Bobad,

Thanks for the advice. My kind of pond guy -- already planning how to take care of the fish!

The sand in the valley is so permeable, that if you dig a hole, it will quickly fill with water to the level of the stream.

My idea is right on with yours. I could dig a pond anywhere in the valley and the stream would fill it without even being connected. I still want to try a small "armor-plated" dam in the stream channel. If I gain 5 feet of water level this way, then that is 5 feet less I need to excavate for the floors of my ponds.

I am worried about building the core trench for my stream-channel dam in saturated soil. We have major rivers in Kansas that sometimes go dry at the surface. It just looks like a channel 300 feet across that is full of sand. However, the water is still flowing slowly through the sand. The water pops back out to the surface when you get 10 or 20 more miles downstream.

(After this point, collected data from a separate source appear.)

First-principles data

According to r²SCAN + dilute-defect thermodynamics, Mo$_{3}$Al$_{8}$ (#12) (Mo excess of 0.2 at.%, monoclinic cell setting with β = 101°) (remark: this method missed its lab check on diffusion in compounds) has an apparent activation energy for a-axis diffusion by the Al vacancy mechanism at 300 °C, vacancy formation plus migration of 2.76 eV and an effective activation energy for Al interstitial-mediated diffusion along the a axis at 300 °C (formation + migration) of 5.83 eV.

At the RPBE level, Pt$_{7}$Li (#225) (remark: not checked against measurements) shows an electron-phonon coupling constant λ of 0.444, a λ$_{tr}$ of 0.456 and an ω$_{log}$ of 11.3 meV.

According to a collision-limit estimate on CCSD(T)//PBE0-D3(BJ), the gas-phase reaction Ni(CO)3(N2) → Ni(CO)2(N2) + CO (remark: not checked against measurements) has an upper-bound log10 k(p→∞) at 200 °C, with k in s⁻¹ of 4.9, an upper-bound log10 k(p→∞) at 300 °C, with k in s⁻¹ of 7.2 and an upper-bound log10 k(p→∞) at 400 °C, with k in s⁻¹ of 8.7.

According to RPBE//r²SCAN+rVV10, the etch step (*NH)(*O)SiF2 + HF(g) + HF(g) → (*O)SiF3···*NH2 + HF(g) (HF adding across the Si-N back bond, with a second HF as the proton's relay; once the site has reacted with 1 HF) on amorphous Si$_{2}$N$_{2}$O surface with 1.7 NH$_{2}$/nm², 3.4 OH/nm² and 3.4 NH/nm² (1.18 nm² cell, at the silicon atom that initially has bonds of 1.58 and 1.60 Å to fluorine, 1.62 Å to oxygen and 1.68 Å to nitrogen) (remark: not checked against measurements; its edge-sharing tetrahedra may be unusually reactive; one patch of a glass that a learned potential made; one site of one small amorphous model; the surface is metastable, as it has a lower form) has an E$_{rxn}$ (non-interacting products minus non-interacting reactants) of 0.19 eV, a reaction energy before product desorption (relative to isolated reactants) of -0.09 eV and a desorption energy of the gas-phase product of 0.28 eV.

At the r²SCAN+rVV10 level, a full inhibitor layer of 1,2-ethanedithiol (bound by ethanedithiol → C2H5S2* + ½ H2) on bare Ru(0001) surface (3.2 molecules per nm² in a 1.57 nm² surface cell) (remark: this method missed its lab check on layers' densities and losses) shows an average reaction energy per molecule of -3.44 eV and a reaction energy of putting back the most weakly held molecule of -3.24 eV.

At the HSE06 on r²SCAN geometries level, an O atom (bonded to 1 Ga and 3 Zn; 2.81 Å from the defect) at an O vacancy (charge +2; the missing O was bonded to 1 In, 1 Ga and 2 Zn; nearest metals Zn at 1.8 Å, In at 2.1 Å, Zn at 2.5 Å, Ga at 2.7 Å and Zn at 3.1 Å) in amorphous In-Ga-Zn oxide (In:Ga:Zn = 2:1:3) (remark: such values missed their lab check; a learned potential made the glass; includes a lasting rearrangement of the glass) shows a ¹⁷O quadrupole coupling constant (C_Q) of 2.97 MHz.

At the LAK on r²SCAN geometries level, an O atom (bonded to 2 In and 1 Ga; 2.49 Å from the defect) at interstitial H (charge +1; as a hydroxyl; nearest metals Ga at 2.4 Å, In at 2.7 Å, Ga at 2.8 Å, Ga at 3.0 Å and In at 3.2 Å) in amorphous In-Ga oxide (In:Ga = 2:1) (remark: such values missed their lab check; a learned potential made the glass) shows a ¹⁷O quadrupole coupling constant (C_Q) of 5.56 MHz.

At the r²SCAN+rVV10 level, the IrO$_{2}$/AlN/IrO$_{2}$ stack in short circuit ((0001)-oriented wurtzite film, O-terminated (101) electrodes) (8 cation planes thick, rutile IrO2 strained to fit the film, single domain, planes counted from the interface that the polarization points away from) (remark: not checked against measurements; an electrode reconstructed; an interface reacted) shows a cation ⟨q$_{Bader}$⟩ in cation layer 7 of 2.40 e and a cation ⟨q$_{Bader}$⟩ in cation layer 8 of 2.38 e.

At the optB88-vdW//rev-vdW-DF2 level, cyclo[CH(CH3)CH2CH2CH2CH2] adsorbed on Sc/Si-terminated ScSi(010) (axes c < a < b) (remark: the same calculation in rev-vdW-DF2 missed its lab check) shows a chemisorption or physisorption energy (negative if bound) of -0.75 eV and a formation energy ΔE$_{f}$ with respect to gaseous CH$_{4}$ and H$_{2}$ of 3.28 eV.

At the r2SCAN meta-GGA level, aluminum at a substitutional site neighboring fluorine in an interstitial position in Si-I (charge 0, C1 symmetry, atom: the defect's Al, with 1 F and 3 Si as neighbours) shows a single-atom spring constant k$_{max}$ along the stiffest direction with all other atoms clamped of 13.9 eV/Å², a second-largest eigenvalue of the single-atom Hessian (all other atoms frozen) of 13.5 eV/Å² and an on-site IFC (softest axis, other atoms fixed) of 13.1 eV/Å².

At the PBEsol ΔSCF on r²SCAN+rVV10 geometries level, a surface Mo atom (bonded to O and 10 Mo, and to Cl of the adsorbate; 1.1 Å below the adsorbate-free surface's top heavy atom; one of 4 alike) beside reacted Cl2 (split into 2 × Cl (on Mo)) on Mo(110) surface with a 1/2 ML (2×1) oxygen overlayer in threefold sites (at a coverage of 0.89/nm²) (remark: other products may be lower) shows a Mo 3d5/2 core-electron binding energy (CEBE) from E$_{F}$ on a scale anchored to one measured line of 228.04 eV and a XPS chemical shift of Mo 3d5/2 from the substrate component of 0.14 eV.

According to r2SCAN meta-GGA, Mn at the symmetric Σ11 (113)[1$\bar{1}$0] tilt GB in face-centered cubic Rh (1.19 solute atoms/nm²) (remark: this method missed its lab check) has a segregation energy at the most stable site, relative to the most stable site in bulk Rh (negative = bound) of -0.08 eV.

At the r²SCAN on r²SCAN+rVV10 geometries level, a Cl atom (in BCl2; bonded to B, and to Al of the surface; one of 2 alike) of reacted BCl3 (split into BCl2 (on Al and O) and Cl (on Al)) on bare, unpassivated (0001) surface of the α polymorph of Al$_{2}$O$_{3}$ (at a coverage of 0.73/nm²) (remark: other products may be lower) shows a Bader atomic charge q(Cl) in the electronic ground state of -0.72 e, a Bader charge on Cl in the core-hole state, including the charge of the hole of 0.01 e, a core-hole-induced increase in the adsorbate's Bader electron count (overestimates CT) of 0.20 and a max–min spread in initial-state Cl 2p3/2 chemical shifts among like atoms of 0.22 eV.

According to ωB97M-V//ωB97X-D3(BJ), the gas-phase dissociation SiMe(OEt)2⁺ → SiMe(OEt) + OEt⁺ (rearranged) (remark: not checked against measurements) has a D(0 K) of 3.78 eV.

According to scalar-relativistic r²SCAN, an isolated pair of neutral Cr and Co atoms (lowest electronic state found) has an energy difference ΔE between the second-lowest and lowest electronic configurations found at a separation of 1.4 Å of 0.13 eV, an energy difference ΔE between the second-lowest and lowest electronic configurations found at a separation of 1.5 Å of 0.06 eV, an energy difference ΔE between the second-lowest and lowest electronic configurations found at a separation of 1.6 Å of 0.08 eV, an energy difference ΔE between the second-lowest and lowest electronic configurations found at a separation of 1.8 Å of 0.05 eV and an energy difference ΔE between the second-lowest and lowest electronic configurations found at a separation of 2 Å of 0.03 eV.

According to CCSD(T)//ωB97X-D3(BJ), the reaction W(O)H$_{2}$(g) + e⁻ → W(O)H⁻(g) + H(g) (remark: not checked against measurements; some of this molecule's thresholds have a large triples correction) has an E$_{th}$ (thermochemical, 0 K) of 1.79 eV.

According to harmonic transition-state theory on optB88-vdW//rev-vdW-DF2, the reaction CH3NC* → CH2NC* + H* on W(110) (remark: the same calculation in rev-vdW-DF2 missed its lab check on barriers) has a log10 of the forward rate coefficient in s⁻¹ at 200 °C of 3.7, a log10 of the forward rate coefficient in s⁻¹ at 300 °C of 5.2, a log10 of the forward rate coefficient in s⁻¹ at 400 °C of 6.3 and a log10 of the reverse rate constant in s⁻¹ at 300 °C, per site at unit coverages of 5.5.

At the LAK on r²SCAN geometries level, an H atom (of a hydroxyl; nearest O at 1.014 and 1.55 Å; its O has Ga at 1.85 Å (which has 4 O), Zn at 1.93 Å (4 O)) at interstitial H (charge -1; as a hydroxyl; nearest metals Ga at 2.3 Å, Zn at 2.5 Å, Ga at 2.7 Å, Ga at 2.8 Å and Zn at 3.0 Å) in InGaZnO$_{4}$ in a low-density amorphous state at 4.75 g/cm³ (remark: such values missed their lab check, which had only other elements; a learned potential made the glass; it may ionize in a larger cell; metals trap two of the electrons, and in HSE06 such forms are almost never as stable as charge +1; includes a lasting rearrangement of the glass) shows a ²H NMR quadrupolar coupling parameter C_Q of 0.158 MHz and an asymmetry parameter of the nuclear quadrupole interaction of 0.20.

At the HSE06 hybrid DFT level, the nitrogen vacancy neighboring the silicon vacancy in β-Si$_{3}$N$_{4}$ (N site in a shell of 3 Si, mean radius 1.74 Å, charge states 0 and -1 with net moments of 1 μB and 0 μB respectively, the 0 state being metastable) shows a (0/−1) defect level above the top of the valence band of 1.20 eV and a (0/−1) defect level below the bottom of the conduction band of 4.57 eV.

At the ωB97M(2)//PBE0-D3(BJ) level, the gas-phase reaction SiCl(OMe)3 → SiCl(OMe)2 + OMe (remark: not checked against measurements) shows a bond dissociation enthalpy at 298 K of 513.9 kJ/mol.

According to HSE06 (partly with r²SCAN force constants) + T-matrix and Boltzmann transport, a hydrogen substitutional on nitrogen in wurtzite AlN (q = -1, S = 1/2, H relaxed into an interstitial-vacancy-like geometry, no electron-phonon scattering, orientational average) (remark: the same calculation in r2SCAN missed its lab check on dopants that give free carriers; the defect's scattering is probably a little low; leaves out scattering by the defect's spin or reorientation; the change in the bonds probably reaches beyond the atoms calculated; from a small supercell, whose images affect the defect strongly; rough, as a distortion around the defect is nearly unstable) has a κ$_{L}$ at 300 K with 1 × 10¹⁷ defects/cm³ of 338 W m⁻¹ K⁻¹, a phonon heat conductivity for 1 × 10¹⁸ defects per cubic centimetre at 300 K of 321 W m⁻¹ K⁻¹, a phononic thermal conductivity at 300 K with 1 × 10¹⁹ defects per cubic centimetre of 243 W m⁻¹ K⁻¹ and a κ$_{latt}$(300 K) at a defect concentration of 1×10²⁰ cm⁻³ of 104 W m⁻¹ K⁻¹.

According to r2SCAN meta-GGA, S on Cu's site at the extrinsic stacking fault on (111) in Cu (Fm-3m) has a Bader charge of S at the site nearest the fault plane of -0.75 e, a d$_{min}$(S–X) at the site nearest the fault plane, X = any neighboring atom of 2.557 Å, a net atomic charge of S from Bader analysis, far from the fault of -0.75 e, a shortest interatomic distance to S at a site far from the fault of 2.559 Å and a relaxation volume at a bulk-like site far from the fault plane of 4.0 Å³.

According to LAK on r²SCAN geometries, SiC (polytype 4H, P63mc) with 3.8×10²⁰ cm⁻³ of Sn impurities at 0.781% occupancy of the C sublattice (neutral dopant in a periodic supercell, hexagonal site with 4 Si neighbors, undoped r2SCAN lattice parameters, 3m site symmetry, without SOC) (remark: not checked against measurements; another form is close in energy, and other methods may prefer it; other states lie between the host-like edges) has a theoretical gap between occupied and unoccupied bands of the doped supercell at the sampled k-points of 1.841 eV.

According to r²SCAN with HSE06 band edges, palladium in an interstitial position in α-quartz SiO$_{2}$ (#154) (Δμ$_{i}$ = 0 for all elements, relative to the elemental phases) (remark: a lower state may be missing; not checked against measurements) has a defect formation energy at mid-gap of 3.55 eV and a preferred defect charge q with the electron chemical potential at mid-gap of 1 e.

According to HSE06 on r²SCAN+rVV10 geometries, wurtzite-structure GaN with 33.3% of its cation sites occupied by Y ((0001) film, biaxial strain ε = -2%, one quasi-random cation arrangement in a Ga$_{32}$Y$_{16}$N$_{48}$ cell) (remark: this method missed its lab check) has a theoretical bandgap (counting any defect levels) of 3.13 eV.

According to transition-state theory on optB88-vdW//r²SCAN+rVV10 (no better than guessing on published processes), the initial uptake of bis(ethylcyclopentadienyl)ruthenium after the inhibitor 1,3-dimethylimidazol-2-ylidene (100 Pa; a layer with a one-molecule gap in each cell wherever it stays) on bare Ru(0001) versus amorphous Si$_{3}$N$_{4}$ with surface densities of 4.3 nm⁻² NH$_{2}$ and 4.3 nm⁻² NH (gas-phase precursor at a pressure of 10 Pa) (remark: r2SCAN+rVV10 missed its lab check on sticking probabilities; first steps on ideal surfaces, not a film's selectivity; one patch of a glass that a learned potential made; the slab has a lower form; this approach missed its lab check on selectivity; uptake on Ru(0001) is rough; uptake on Si3N4 is rough) has a decadic logarithm of the uptake rate ratio r(Ru(0001))/r(Si$_{3}$N$_{4}$) at 150 °C of 15.9, a decadic logarithm of the uptake rate ratio r(Ru(0001))/r(Si$_{3}$N$_{4}$) at 250 °C of 12.8 and a decadic logarithm of the uptake rate ratio r(Ru(0001))/r(Si$_{3}$N$_{4}$) at 350 °C of 10.8.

I fear my little creek is a miniature model of this phenomenon. I know a trash pump can handle all of the stream flow during a dry season. However, I don't know how much flow I have under the sand. I need to briefly get rid of this water saturating the sand to build the core trench in my dam so that it is deeper than the lowest level of sand in my valley.

I do have two 1/2 acre excavated ponds on the land up out of the stream valley. They are in horrible shape and only hold water about a foot deep. I was planning on expanding one to 3/4 - 1 acre. The other could be re-designed and re-built to maybe 2 - 3 acres. These would hopefully be the main fish ponds that I could control.